**** Passage ****

Some concert events willingly announce themselves as racist gatherings. Using the Internet as a promotional vehicle, the Ku Klux Klan has staged successful hate rock concerts. In May 2000, the Imperial Klans of America held a three day concert, Nordic Fest, in Powderly , Kentucky , co-sponsored by Panzerfaust Records (founded in September 1998 by former Resistance Records employee Eric Davidson). Around 500 American and overseas attendees accessed transportation and event information using the guestbook at Panzerfaust's password-protected website (guestbooks serve as electronic bulletin boards). Another Nordic Fest was held in May 2001 and other recent gatherings include Peckerwoodstock, Skinfest '98, Oi Bash '99 and Oi2K.

Even skinhead extremists Hammerskin Nation now sponsor a travelling racist rock festival called Hammerfest . The Hammerskin website announces "The exact location will not be disclosed until the weekend of the concert...beginning Friday before the show. A cell phone will also be activated for people to contact, for directions." Early this year, the Eastern Hammerskins had to cancel a January 27th event in Baltimore , Maryland at the last minute after local music venues became aware that the concert's theme was white supremacy.

****

Decide whether each of these statements agrees with the passage on racist concert events. Answer yes or no for each, and quote the words of the passage that decide it.
(a) Nordic Fest in May 2000 lasted two days.
(b) Panzerfaust Records was founded by a former employee of Resistance Records.
(c) The January 27th event in Baltimore was canceled at the last minute.

**** Extracted information ****

First-principles data

LAK on r2SCAN geometries predicts that an O atom (bonded to 2 In and 3 Zn; 3.39 Å from the defect) at an O vacancy holding one H (charge +1; as H on metal; the missing O was bonded to 1 In, 1 Ga and 1 Zn; nearest metals Ga at 1.7 Å, Zn at 2.0 Å, In at 2.3 Å, Ga at 2.8 Å and Ga at 3.3 Å) in InGaZnO4 (amorphous, low density, 5.53 g/cm³) (remark: such values missed their lab check; a learned potential made the glass; includes a lasting rearrangement of the glass) has a ¹⁷O quadrupole coupling C_Q (eQV_zz/h) of -1.54 MHz.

{"formula": "3C-SiC", "sg": "F-43m", "case": "Al on C's site, charge +3, 2 unpaired electrons, Al relaxed off the site, like an interstitial beside a vacancy, no free-carrier scattering, 1e20 defects/cm³", "xc": "HSE06 (partly with r²SCAN force constants) + T-matrix and Boltzmann transport", "remark": "the same calculation in r2SCAN missed its lab check on dopants that give free carriers; the defect's scattering is probably a little low; leaves out scattering by the defect's spin or reorientation; may not be converged in the phonon mesh; from a small supercell, whose images affect the defect strongly", "lattice thermal conductivity κ_L at room temperature including only the force-constant perturbation of the defect [W m⁻¹ K⁻¹]": 183}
DFT results

Task: estimate the DFT (r2SCAN) result for cubic In2Ge2O7.
Answer: lattice parameter a 9.738 Å, ρ_calc 7.004 g/cm^3 and mean nearest-neighbor separation 1.945 Å

Task: estimate the DFT (PBEsol) result for Pt2GeSi [Pmma] (-1% biaxial strain in the (001) plane) (remark: doubtful).
Answer: DOS within ~0.2 eV of EF 0.162 states/eV per atom and total energy per atom referenced to zero strain 2.642 meV per atom

Q: What does SevenNet-l3i5 (machine-learned potential) give for Pd3Bi2Se2 [R-3m, No. 166]?
A: The atomic volume is 21.7 Å³/atom.

Experimentally, TiS (P-6m2) has a = 3.287, c = 3.21 Å (powder). Experimentally, TiS (P63/mmc) has a density of 4.46 g/cm³.
Task: estimate the DFT (PBE) result for TiS [P-6m2, No. 187].
Answer: ρ_calc 4.460 g/cm^3, mean nearest-neighbor separation 2.480 Å, lattice parameter a 3.267 Å, c lattice constant 3.220 Å and closest interatomic contact involving titanium 2.480 Å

Simulation summary

formula	case	method	remark	isotropic hyperfine constant A_iso of ¹¹⁵In [MHz]	weakest principal hyperfine coupling to the indium-115 nucleus [MHz]	¹¹⁵In hyperfine coupling tensor principal component (intermediate in magnitude) [MHz]	largest-magnitude principal value of the ¹¹⁵In hyperfine tensor [MHz]
underdense amorphous InGaZnO₄ of density 4.75 g/cm³	In atom (neighbours O at 2.06, 2.10, 2.13, 2.18 and 2.23 Å; H at 2.30 Å; nearest metal Ga at 2.90 Å; 2.3 Å from the defect) at interstitial H (charge 0; as H on metal; nearest metals In at 2.3 Å, In at 2.5 Å, In at 2.6 Å, Ga at 2.7 Å and In at 2.8 Å)	LAK on r2SCAN geometries	a learned potential made the glass; the structure isn't a minimum in HSE06; the isotropic part lacks core polarization; this form is never the stable one in HSE06	-205	-192	-210	-214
{"compound": "CaGaInPt", "space_group": "#36", "method": "DFT (r2SCAN)", "mean atoms-in-molecules (AIM) basin volume for Ca [Å3]": 13.8, "mean atoms-in-molecules (AIM) basin volume for Pt [Å3]": 27.0, "mean atoms-in-molecules (AIM) basin volume for In [Å3]": 23.4, "mean atoms-in-molecules (AIM) basin volume for Ga [Å3]": 19.1}
{"compound": "InMg₂Ni₂", "space_group": "#71", "method": "DFT (r2SCAN)", "DOS(E_F) [per eV per atom]": 0.43}
{"compound": "AsI₆MgTl", "space_group": "#149", "method": "r²SCAN+rVV10", "average volume per atom [Å^3/atom]": 39.3}
{"compound": "Ir₃RuY₄", "space_group": "#123", "method": "DFT (r2SCAN)", "reflectance (λ = 450 nm) [%]": 34, "reflectance (λ = 550 nm) [%]": 47, "reflectance (λ = 633 nm) [%]": 59, "reflectance (λ = 650 nm) [%]": 61}
{"compound": "Al₂RhSc₃", "space_group": "#123", "method": "DFT (r2SCAN)", "number of electrons in occupied 3d states per Sc atom": 1.9, "Sc 3d-band center vs. E_F (occupied states) [eV]": -2.10, "number of electrons in occupied 4d states per Rh atom": 8.4, "Rh 4d-band center vs. E_F (occupied states) [eV]": -2.87, "number of electrons in occupied 3p states per Al atom": 2.4, "Al 3p-band center vs. E_F (occupied states) [eV]": -2.60}
{"compound": "BW₃", "space_group": "#63", "method": "DFT (r2SCAN)", "real part of the dielectric constant at a wavelength of 633 nm": 4.7, "imaginary part of the relative permittivity at 633 nm": 28}
{"compound": "Al₃Pd₂Sc₂", "space_group": "#12", "method": "DFT (r2SCAN)", "size of the Pd NMR quadrupolar coupling C_Q [MHz]": 68.4, "highest nuclear quadrupole resonance frequency of palladium [MHz]": 18.4}
{"compound": "Cs₂F₆U", "space_group": "#164", "method": "r²SCAN+U", "net spin moment [μ_B/atom]": 0.22}
{"compound": "AlKNa₂O₃", "space_group": "#62", "method": "r²SCAN shifted to the HSE06 gap", "photon energy hν at the 1 per micron onset of direct absorption [eV]": 5.03, "theoretical absorption threshold measured from the band-gap energy [eV]": 0.20, "photon energy hν at the 10 per micron onset of direct absorption [eV]": 6.09, "direct absorption coefficient at 589 nm [per μm]": 0.00, "ideal solar conversion efficiency of a 0.5 micron thick PV cell without phonon-assisted absorption [%]": 0.0}
{"compound": "AgMg₂Pd₃", "space_group": "#123", "method": "DFT (r2SCAN)", "mean atoms-in-molecules (AIM) basin volume for Mg [Å3]": 5.4, "mean atoms-in-molecules (AIM) basin volume for Pd [Å3]": 22.4, "mean atoms-in-molecules (AIM) basin volume for Ag [Å3]": 16.4}
{"compound": "As₅Co₅Ta₄", "space_group": "#82", "method": "r²SCAN + SOC", "VB spin splitting [meV]": 0.00, "spin splitting of the conduction band [meV]": 29, "spin-splitting strength α in the conduction band [eV Å]": 0.19}
{"compound": "CuGa₄Pt₃Sr₂", "space_group": "#115", "method": "DFT (r2SCAN)", "resistivity × MFP, worst axis [×10⁻¹⁶ Ω m²]": 30.0}
{"compound": "AgSnSb2Te4", "space_group": "P2/m", "system": "121Sb Mössbauer spectrum", "method": "r²SCAN+rVV10", "site-averaged isomer shift δ_IS (rel. to InSb) [mm/s]": -5.53}
{"compound": "Pd₇Si₂Sr₃", "space_group": "#166", "method": "DFT (r2SCAN)", "formation energy [eV/atom]": -0.75}
{"compound": "FrP₂S₇V", "space_group": "#5", "method": "r²SCAN+rVV10", "mean atoms-in-molecules (AIM) basin volume for Fr [Å3]": 41.2, "mean atoms-in-molecules (AIM) basin volume for V [Å3]": 10.0, "mean atoms-in-molecules (AIM) basin volume for P [Å3]": 10.2, "mean atoms-in-molecules (AIM) basin volume for S [Å3]": 29.4}
{"compound": "YbCu2", "space_group": "P63/mmc", "method": "DFT (r2SCAN)", "σ_abs/V for a small spherical nanoparticle in water at λ = 400–700 nm [μm²/μm³]": 21, "σ_abs/V for a small spherical nanoparticle in water at λ = 700–1350 nm [μm²/μm³]": 4.1}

****

■ Your solution:
(a) No: "a three day concert, Nordic Fest"
(b) Yes: "founded in September 1998 by former Resistance Records employee Eric Davidson"
(c) Yes: "had to cancel a January 27th event in Baltimore , Maryland at the last minute"